One artist that found success through the app is Tyler Colon, otherwise known as Tai Verdes. When Verdes decided to become serious about pursuing music, he started putting his music on TikTok. He noticed that listeners were especially engaged, flowing from TikTok to his YouTube and Spotify pages for more. After Tai got picked up by a major label, his song that led to it all, “Stuck In The Middle,” was streamed over 100 million times on Spotify.

Major labels are realizing the value of the app from a cost-benefit analysis. Rather than paying for an extensive social media campaign to promote an artist, they have found more success with much less. All they have to do is pick an artist with an extensive following on TikTok, pitch one of their songs to Spotify to get it put on a playlist with millions of followers, and let the music make its own case to listeners.

There’s a formula for success that has been identified on TikTok. The three primary characteristics users look for are simplicity, vulnerability, and unique song/dance challenges. Lyrics play a big part in how big a song blows up, as users look for songs with relatable themes such as heartbreak, nostalgia, or partying with friends that they can lip sync to. A song must also be short and catchy enough to grab someone’s attention, maybe even have a good rhythm for a memorable dance to be invented alongside it.

If Instagram and Vine had a Gen Z baby, it would be TikTok. It reflects the fearless, eccentric, creative attitude of the youngest generation and through it, record labels are picking out the artists that best represent Gen Z personas. It’s a disruptive technology in an industry when, for the longest time, major labels were deciding what was going to be popular, what kind of music an artist should be releasing, what they should be wearing, saying, basically having total control over them as a branded entity. Now, fans are deciding what they like, how to dress, what to sing about, what to dance to, and the industry is listening.
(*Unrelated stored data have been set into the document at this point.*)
| crystal | symmetry | system | method | surface energy σ [J/m²] |
|---|---|---|---|---|
| Zn₂Si₂SbP₃(001) slab | C2, monoclinic | - | ML-r2SCAN meta-GGA | 0.8 |
| NdBr2Cl | Pm | (100) surface | ML-r2SCAN+rVV10 | 0.2 |
| Li₄CaP₂(011̄2) slab | R3̄m, rhombohedral | - | ML-r2SCAN meta-GGA | 0.7 |
| GdSiTl(112̄0) slab | P6₃/mmc, hexagonal | - | ML-r2SCAN meta-GGA | 0.7 |
| CuFe₅N₄(100) slab | Pmm2, orthorhombic | - | ML-r2SCAN meta-GGA | 1.2 |
| TaIr2AgSb2 | I-42d | (213) surface | ML-r2SCAN+rVV10 | 1.7 |
| Rb₃Bi₂I₆F₃(123̄2) slab | P3̄m1, trigonal | - | ML-r2SCAN+rVV10 | 0.2 |
| Ca₃SiO(321) slab | Pm3̄m, cubic | - | ML-r2SCAN+rVV10 | 1.2 |
| Li₄SrO(210) slab | Pmmm, orthorhombic | - | ML-r2SCAN meta-GGA | 0.4 |
| CoTeSn(111) slab | Pnma, orthorhombic | - | ML-r2SCAN meta-GGA | 0.7 |
| Mg₁₀O₇Sb₂(112̄0) slab | P3m1, trigonal | - | ML-r2SCAN meta-GGA | 0.9 |
| Ho₂Zr₂C₃(101̄) slab | C2/m, monoclinic | - | ML-r2SCAN meta-GGA | 1.6 |
| Be₃Co₂Si₃Ni₁₄Mo₃(313̄) slab | C2/m, monoclinic | - | ML-r2SCAN meta-GGA | 2.4 |
| Li₃Pd₂Tl₄(011̄1) slab | P3̄m1, trigonal | - | ML-r2SCAN meta-GGA | 0.5 |
| Th4Nb7VO28 | C2/m | (111) surface | ML-r2SCAN+rVV10 | 1.1 |
| ZrAu4 | Pnma | (210) surface | ML-r2SCAN meta-GGA | 1.2 |
| Mg₃Pt₃P₄(211) slab | Im3̄m, cubic | - | ML-r2SCAN meta-GGA | 0.7 |
| ZrTaNi₅BSb₄(110) slab | Cmc2₁, orthorhombic | - | ML-r2SCAN meta-GGA | 1.0 |
| Pr₄RhSn₈(101) slab | Pmm2, orthorhombic | - | ML-r2SCAN meta-GGA | 0.9 |
| AgAuGa | P-6m2 | (0001) surface | ML-r2SCAN meta-GGA | 0.7 |
| Fr₃TiF₇(110) slab | P4/mbm, tetragonal | - | ML-r2SCAN meta-GGA | 0.2 |
| HfZrCu₃(111) slab | Cmcm, orthorhombic | - | ML-r2SCAN+rVV10 | 2.2 |
| TiCrFe₄(101̄2) slab | P6₃mc, hexagonal | - | ML-DFT (PBEsol) | 3.2 |
| RhAl(210) slab | P4/mmm, tetragonal | - | ML-r2SCAN meta-GGA | 2.3 |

1. Au₂SbTe₂ (space group P3̄m1), V_Au× defect, Au-rich conditions: ML-r2SCAN meta-GGA energy of formation 0.22 eV
2. La₆SbBr₈ (space group R3̄), V_Br× defect, Br-rich conditions: ML-r2SCAN+rVV10 energy of formation 3.83 eV
3. Y₂IrSi (space group P2₁/m), V_Si× defect, Si-rich conditions: ML-r2SCAN meta-GGA energy of formation 2.70 eV
4. BaSe₃ (barium triselenide) (space group P4̄2₁m), V_Ba× defect, Ba-rich conditions: ML-r2SCAN+rVV10 energy of formation 6.88 eV
5. CaLa₂ZrSe₆ (space group P3̄1m), V_Se× defect, Se-rich conditions: ML-r2SCAN meta-GGA energy of formation 4.12 eV
6. ordered Ga₁.₅Al₀.₅O₃ (space group R3̄), V_O× defect, O-rich conditions: ML-r2SCAN meta-GGA energy of formation 5.47 eV
7. Ca8TaV3O18 (space group Pc), neutral O vacancy, O-rich: ML-r2SCAN meta-GGA energy of formation 4.06 eV
8. LiGe₂N₃ (space group Cmc2₁), V_N× defect, N-rich conditions: ML-r2SCAN meta-GGA energy of formation 2.67 eV
9. Zn3V2O8 (space group Pmc21), neutral O vacancy, O-rich: ML-r2SCAN meta-GGA energy of formation 4.30 eV
10. Ag₂LiAsSe₄ (space group I4̄2m), V_Ag× defect, Ag-rich conditions: ML-r2SCAN+rVV10 energy of formation 0.49 eV
11. ScNbO₄ (scandium niobate) (space group P2/c), V_O× defect, O-rich conditions: ML-r2SCAN meta-GGA energy of formation 6.18 eV
12. Am₂V₃Ga₂BiO₁₂ (space group Cm), Vac_O× defect, O-rich conditions: ML-r2SCAN meta-GGA energy of formation 4.51 eV
13. Ba₂MnSi₃ (space group P6̄2m), V_Ba× defect, Ba-rich conditions: ML-r2SCAN meta-GGA energy of formation 2.58 eV
14. La2FeP3O12 (space group C2221), neutral Fe vacancy, Fe-rich: ML-r2SCAN+U energy of formation 9.24 eV
15. Bi₄As₂Se₃ (space group P3̄m1), V_Se× defect, Se-rich conditions: ML-r2SCAN meta-GGA energy of formation 1.64 eV
16. Al₄NbC₄ (space group I4/m), V_C× defect, C-rich conditions: ML-r2SCAN meta-GGA energy of formation 0.65 eV
17. FrUO₃F (space group Imma), V_Fr× defect, Fr-rich conditions: ML-r2SCAN+rVV10 energy of formation 5.12 eV
18. Ti₉TeSe₁₇ (space group Cm), V_Ti× defect, Ti-rich conditions: ML-r2SCAN+rVV10 energy of formation 4.70 eV
19. HfS₂ (hafnium disulphide) (space group P1̄), V_Hf× defect, Hf-rich conditions: ML-r2SCAN+rVV10 energy of formation 8.00 eV
20. Ga₂RuOS₂ (space group Cm), V_O× defect, O-rich conditions: ML-r2SCAN meta-GGA energy of formation 3.77 eV
21. B₂Te₃ (space group I4̄3m), V_Te× defect, Te-rich conditions: ML-r2SCAN+rVV10 energy of formation 2.34 eV
22. MnAlOSe (space group P2₁/m), V_Mn× defect, Mn-rich conditions: ML-r2SCAN meta-GGA energy of formation 1.11 eV
23. In (indium) (space group I4₁/amd), V_In× defect, In-rich conditions: ML-r2SCAN meta-GGA energy of formation 0.31 eV
24. RbBiSe₂ (space group P1̄), V_Se× defect, Se-rich conditions: ML-r2SCAN+rVV10 energy of formation 1.94 eV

The disruption of these three technologies comes in the form of a redistribution of power from major labels and publishers to the artists and fans. We are living in a unique time where independent artists have more tools and resources than ever before to make it on their own. Living in obscurity, having to support oneself through other means and adopting the “starving artist” trope should not come at the expense of the expression of oneself through music. More people are realizing that music is a viable career option, and now the technology is catching up to it.